Advertisements have been ubiquitous from the days of town criers and hand-painted signage, to radio spots and television commercials, and the digital billboards of the twenty-first century. Think back to a memorable ad from your childhood and write a lyrical essay inspired by the words and imagery found within it. How does the slogan resonate with a particular time in your life and your desires at that age? You might include snippets of phrases to consider how those words can take on new meanings when separated from their original context.

1.28.26

“The nice thing about writing fiction is that we can put our characters through things we’d never be brave—or foolhardy—enough to do,” writes Larissa Pham in a recent essay published on Literary Hub about how her debut novel, Discipline (Random House, 2026), was inspired by writing about a subject that scared her. “Through our writing, we leap into the unknown.” This week consider some of your greatest fears, anything from creepy crawlies to the loss of loved ones to melodramatic betrayal.

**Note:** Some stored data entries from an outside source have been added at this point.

Simulation summary

Task: estimate the r²SCAN result for tetragonal HfN$_2$ [I4/mcm, no. 140].
Answer: mass density 11.74 g/cm³, decomposition energy (negative if stable) 495 meV atom⁻¹, cohesive energy E$_c$ 6.28 eV per atom and DOS(E$_F$) 0.11 per eV per atom

Q: What does r2SCAN+rVV10 give for trigonal Ba$_2$GeBr$_6$ [P31m, no. 157]?
A: The mass density is 4.85 g/cm³, the decomposition energy (negative if stable) is 19 meV atom⁻¹ and the cohesive energy E$_c$ is 3.81 eV per atom.

Q: What does r2SCAN+rVV10 give for monoclinic TeSO$_5$ [Cc, no. 9]?
A: The mass density is 4.17 g/cm³, the decomposition energy (negative if stable) is 41 meV atom⁻¹ and the cohesive energy E$_c$ is 4.05 eV per atom.

Task: estimate the r²SCAN result for tetragonal CaPtN [P4$_2$/mmc, no. 131].
Answer: mass density 8.21 g/cm³, decomposition energy (negative if stable) -7 meV atom⁻¹, cohesive energy E$_c$ 5.03 eV per atom and DOS(E$_F$) 0.29 per eV per atom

- NbWS<sub>4</sub>, neutral niobium vacancy (V<sub>Nb</sub>) in a sheet, pure-element reservoirs, 36-atom supercell: DFT-PBE formation energy E<sub>f</sub> 6.89 eV
- monoclinic SrTiO<sub>3</sub> [Pm], neutral oxygen self-interstitial (O<sub>i</sub>), pure-element reservoirs, 30-atom supercell: DFT-r2SCAN (remark: doubtful: it includes the strain energy of another functional's geometry) formation energy E<sub>f</sub> 1.71 eV
- Si5C [P-6m2], neutral C vacancy, 36-atom cell, Si-rich: LAK (remark: doubtful: it includes the strain energy of another functional's geometry) formation energy E<sub>f</sub> 2.34 eV
- monoclinic HfZr<sub>4</sub>C<sub>2</sub>N<sub>3</sub> [Cm], neutral nitrogen vacancy (V<sub>N</sub>) (site 3 of 3), pure-element reservoirs, 30-atom supercell: PET-OMat-S (machine-learned potential) formation energy E<sub>f</sub> 3.35 eV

Simulation summary

Calculations on Ga substituting for Cd in CdSnZn2Te4 (I-4) (1 in 4) with HSE06 (remark: doubtful) yield a substitution energy of 1.20 eV. With SOGGA11, we obtain for a Zn$_{\mathrm{Al}}$ center (site 4 of 4) in Mo$_{3}$Al$_{8}$ (C2/m) (1 in every 24 substituted) (remark: doubtful: it includes the strain energy of another functional's geometry) a substitution energy of 0.81 eV. Calculations on a Cd$_{\mathrm{In}}$ center (site 2 of 3) in Ag$_{2}$In$_{5}$ (I4/mmm) (1 in every 25 substituted) with HSE06 yield a substitution energy of 0.00 eV. With MACE-MPA-0 (machine-learned potential), we obtain for a Zn$_{\mathrm{Sn}}$ center in rutile SnO$_{2}$ (1 in every 8 substituted) a substitution energy of 4.09 eV. Calculations on a Zn$_{\mathrm{Mg}}$ center (10-fold site) in BaMg$_{9}$Al$_{3}$ (C2/m) (1 in every 36 substituted) with r2SCAN yield a substitution energy of -0.23 eV. Calculations on an Al$_{\mathrm{Pt}}$ center in Ti$_{3}$Rh$_{2}$Pt$_{2}$ (C2/m) (1 in every 8 substituted) with MACE-MPA-0 (machine-learned potential) yield a substitution energy of 0.36 eV. Calculations on a W$_{\mathrm{Nb}}$ center (site 1 of 4) in Ta$_{2}$Nb$_{7}$ (C2/m) (1 in every 28 substituted) with PBEsol yield a substitution energy of -0.09 eV. Calculations on a Ni$_{\mathrm{Pt}}$ center (site 3 of 4) in HfPt$_{9}$Zn$_{2}$ (P4/mmm) (1 in every 18 substituted) with PBEsol yield a substitution energy of 0.28 eV. Calculations on an Y$_{\mathrm{Sr}}$ center in Sr$_{2}$OsO$_{6}$ (P$\bar{3}$) (1 in every 6 substituted) with MACE-MPA-0+D3(BJ) (machine-learned potential) yield a substitution energy of -1.74 eV. With r2SCAN, we obtain for I substituting for Se (site 2 of 3) in Cd2Zn4S3Se3 (Pm) (1 in 6) a substitution energy of 1.94 eV. With SevenNet-l3i5 (machine-learned potential), we obtain for a Pt$_{\mathrm{Rh}}$ center (next to 3 Ge and 8 Zn) in Rh$_{2}$Zn$_{4}$GeSi (P$\bar{6}$m2) (1 in every 8 substituted) a substitution energy of -0.02 eV. Calculations on a Cl$_{\mathrm{S}}$ center (3-fold site) in marrite (AgPbAsS$_{3}$) (1 in every 12 substituted) with HSE06 (remark: doubtful: it includes the strain energy of another functional's geometry) yield a substitution energy of -0.10 eV.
Calculated properties

Task: estimate the ωB97M-V//PBE0-D3(BJ) result for the gas-phase reaction SnH3(OMe) → SnH3 + OMe (remark: not checked against measurements).
Answer: bond dissociation enthalpy at 298 K 314.4 kJ mol⁻¹, ΔG (298 K, 1 bar) 269 kJ mol⁻¹, ΔG (500 K, 1 bar) 238 kJ mol⁻¹ and ΔG (700 K, 1 bar) 207 kJ mol⁻¹

Task: estimate the ωB97M(2)//PBE0-D3(BJ) result for the gas-phase reaction CuCl(py) → CuCl + pyridine (py: pyridine) (remark: this method missed its lab check).
Answer: bond dissociation enthalpy at 298 K 208.0 kJ mol⁻¹

Q: What does PBE0-D3(BJ) give for the gas-phase reaction Se(NMe2)2 → Se(NMe2) + NMe2 (remark: not checked against measurements)?
A: The bond dissociation enthalpy at 298 K is 170.1 kJ mol⁻¹ and the molar reaction entropy Δ_rS_m at 298 K and 1 bar is 205 J/(mol K).

Task: estimate the CCSD(T)//PBE0-D3(BJ) result for the gas-phase reaction TaF4(NMe2) → TaF3(NMe2) + F.
Answer: bond dissociation enthalpy at 298 K 596.2 kJ mol⁻¹

Task: estimate the ωB97M(2)//PBE0-D3(BJ) result for the gas-phase reaction Cu(nacnac)(OH2) → Cu(nacnac) + H2O (nacnac: N,N'-dimethyl-2,4-pentanediiminato) (remark: this method missed its lab check).
Answer: bond dissociation enthalpy at 298 K 27.5 kJ mol⁻¹

Q: What does CCSD(T)//PBE0-D3(BJ) give for the gas-phase reaction MoO2(NH2)2 → MoO2(NH2) + NH2 (remark: not checked against measurements)?
A: The bond dissociation enthalpy at 298 K is 365.2 kJ mol⁻¹.

Q: What does r²SCAN-D4//PBE0-D3(BJ) give for the gas-phase reaction ZrCl3(NH2) → ZrCl2(NH2) + Cl (remark: not checked against measurements)?
A: The bond dissociation enthalpy at 298 K is 484.3 kJ mol⁻¹.

Q: What does r²SCAN-D4//PBE0-D3(BJ) give for the gas-phase reaction B(NiPr2)3 → B(NiPr2)2 + NiPr2 (remark: not checked against measurements)?
A: The bond dissociation enthalpy at 298 K is 349.9 kJ mol⁻¹.

Task: estimate the r²SCAN-D4//PBE0-D3(BJ) result for the gas-phase reaction Ge(allyl)Me3 → GeMe3 + allyl (remark: not checked against measurements).
Answer: bond dissociation enthalpy at 298 K 240.9 kJ mol⁻¹

Q: What does ωB97M(2)//PBE0-D3(BJ) give for the gas-phase reaction SbCl2(OtBu) → SbCl2 + OtBu (remark: not checked against measurements)?
A: The bond dissociation enthalpy at 298 K is 313.4 kJ mol⁻¹.

Task: estimate the ωB97M-V//PBE0-D3(BJ) result for the gas-phase reaction InMe2(CF3) → InMe2 + CF3 (remark: not checked against measurements).
Answer: bond dissociation enthalpy at 298 K 281.0 kJ mol⁻¹, ΔG (298 K, 1 bar) 235 kJ mol⁻¹, ΔG (500 K, 1 bar) 202 kJ mol⁻¹ and ΔG (700 K, 1 bar) 170 kJ mol⁻¹

Q: What does CCSD(T)//PBE0-D3(BJ) give for the gas-phase reaction Ir(EtCp)(cod) → Ir(cod) + EtCp (cod: 1,5-cyclooctadiene) (remark: not checked against measurements)?
A: The bond dissociation enthalpy at 298 K is 486.1 kJ mol⁻¹.

Q: What does r²SCAN-D4//PBE0-D3(BJ) give for the gas-phase reaction ZnH(NEt2) → Zn(NEt2) + H?
A: The bond dissociation enthalpy at 298 K is 336.2 kJ mol⁻¹.

Task: estimate the r²SCAN-D4//PBE0-D3(BJ) result for the gas-phase reaction SiCl3(OSiH3) → SiCl2(OSiH3) + Cl.
Answer: bond dissociation enthalpy at 298 K 455.8 kJ mol⁻¹

Task: estimate the PBE0-D3(BJ) result for the gas-phase reaction V(NEt2)4 → V(NEt2)3 + NEt2 (remark: not checked against measurements).
Answer: bond dissociation enthalpy at 298 K 270.1 kJ mol⁻¹ and molar reaction entropy Δ_rS_m at 298 K and 1 bar 213 J/(mol K)

Q: What does ωB97M-V//PBE0-D3(BJ) give for the gas-phase reaction In(NiPr2)3 → In(NiPr2)2 + NiPr2 (remark: not checked against measurements)?
A: The bond dissociation enthalpy at 298 K is 231.5 kJ mol⁻¹, the ΔG (298 K, 1 bar) is 167 kJ mol⁻¹, the ΔG (500 K, 1 bar) is 122 kJ mol⁻¹ and the ΔG (700 K, 1 bar) is 77 kJ mol⁻¹.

DFT results

1. orthorhombic Ca3Nb3Ir6AlZn2 (F222): HSE (remark: doubtful: it includes the strain energy of another functional's geometry) ΔH_mix relative to CaNbIr2Al (I-4m2) and CaNbIr2Zn (I-4m2) -6.742 meV per atom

| compound | space group | case | method | perpendicular strain ε_⊥ along the (110) normal [%] |
|---|---|---|---|---|
| In1 N4 Sc2 Y1 | I4̄m2, no. 119 | (110) biaxial strain, ε = +2.4% | DFT-PBE | -1.188 |
| rutile SnO₂ | - | (110) biaxial strain, ε = -1.2% | DFT-PBEsol | 0.469 |
| Al1 Cu1 | P4/mmm, no. 123 | (110) biaxial strain, ε = -1% | DFT-PBE | 0.518 |
| Sr2RuO2S2 | I4/mmm | -0.75% biaxial strain in the (110) plane | DFT-PBEsol | 0.279 |
| tetragonal PbVO₃ | - | (110) biaxial strain, ε = +1.6% | DFT-r2SCAN | -0.546 |
| ordered AlP₀.₆As₀.₄ | I4̄m2, no. 119 | (110) biaxial strain, ε = -1.5% | DFT-r2SCAN | 1.422 |
| Ca2 Cl7 Rb3 | I4/mmm, no. 139 | (110) biaxial strain, ε = +1% | DFT-PBEsol | -0.872 |
| Ba2 O6 Sn1 Ti1 | P4/mmm, no. 123 | (110) biaxial strain, ε = -2% | DFT-r2SCAN | 1.456 |
| Al1 Nb1 O6 Pb2 | P4/mmm, no. 123 | (110) biaxial strain, ε = +1.2% | DFT-PBEsol | -0.840 |
| Hf2 N1 | P4₂/mnm, no. 136 | (110) biaxial strain, ε = -2.4% | DFT-PBEsol | 1.459 |
| Hf1 O9 Sr3 Ti2 | P4/mmm, no. 123 | (110) biaxial strain, ε = +0.8% | DFT-r2SCAN | -0.510 |
| Ba1 Ca1 O6 Ti2 | P4/mmm, no. 123 | (110) biaxial strain, ε = -2.4% | DFT-PBE | 1.500 |
| SnSi2 | I-4m2 | +1.6% biaxial strain in the (110) plane | DFT-r2SCAN | -1.292 |
| ordered Hf₀.₇₅Zr₀.₂₅O₂ | P4̄m2, no. 115 | (110) biaxial strain, ε = -0.8% | DFT (LDA) | 0.337 |
| ordered PbS₀.₆Te₀.₄ | I4/mmm, no. 139 | (110) biaxial strain, ε = -0.75% | DFT (LDA) | 0.115 |
| Mn1 Se1 | I4̄m2, no. 119 | (110) biaxial strain, ε = +2% | DFT (LDA) | -3.111 |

Write a short story that revolves around one of these fears, concocting an arc that fluctuates between moments of slow, modulated actions and descriptions of higher tensions. Do you find yourself inclined to take the story to intense extremes or to end things on a simmer?

1.27.26

In “Object Loss,” which appears in her Pulitzer Prize–winning poetry collection, Stag’s Leap (Knopf, 2012), Sharon Olds touches upon the emotions brought up from objects that were formerly tied to a romantic partner—a clock, a chair, a table. These physical items exemplify the metaphysicality of human connection. “As I add to the stash which will go to him,” writes Olds, “I feel as if I’m falling away / from family—as of each ponderous / object had been keeping me afloat. No, they were / the scenery of the play now closing, / lengthy run it had.” Jot down a list of objects that you’ve held on to from people you’ve loved in the past. Compose a poem that incorporates several of those items, taking care to describe their physical attributes. What sentiments did they evoke while in the act of parting, and after?

1.22.26

“A strange thing happens when a monument enters a museum: it becomes a lot less sure of itself,” writes Alex Kitnick in a 4Columns review about the MONUMENTS exhibition currently on display at the Museum of Contemporary Art in Los Angeles. “Separated from their pedestals, museum monuments look lost, wandering, missing their lift.” Taking inspiration from this exhibition, which decontextualizes toppled Confederate memorial statues, pick out a statue or memorial that you find striking. Write an essay about the original intentions of the monument and then think about what it would mean to take it out of its physical and historical context. How does this act connect to your personal experiences?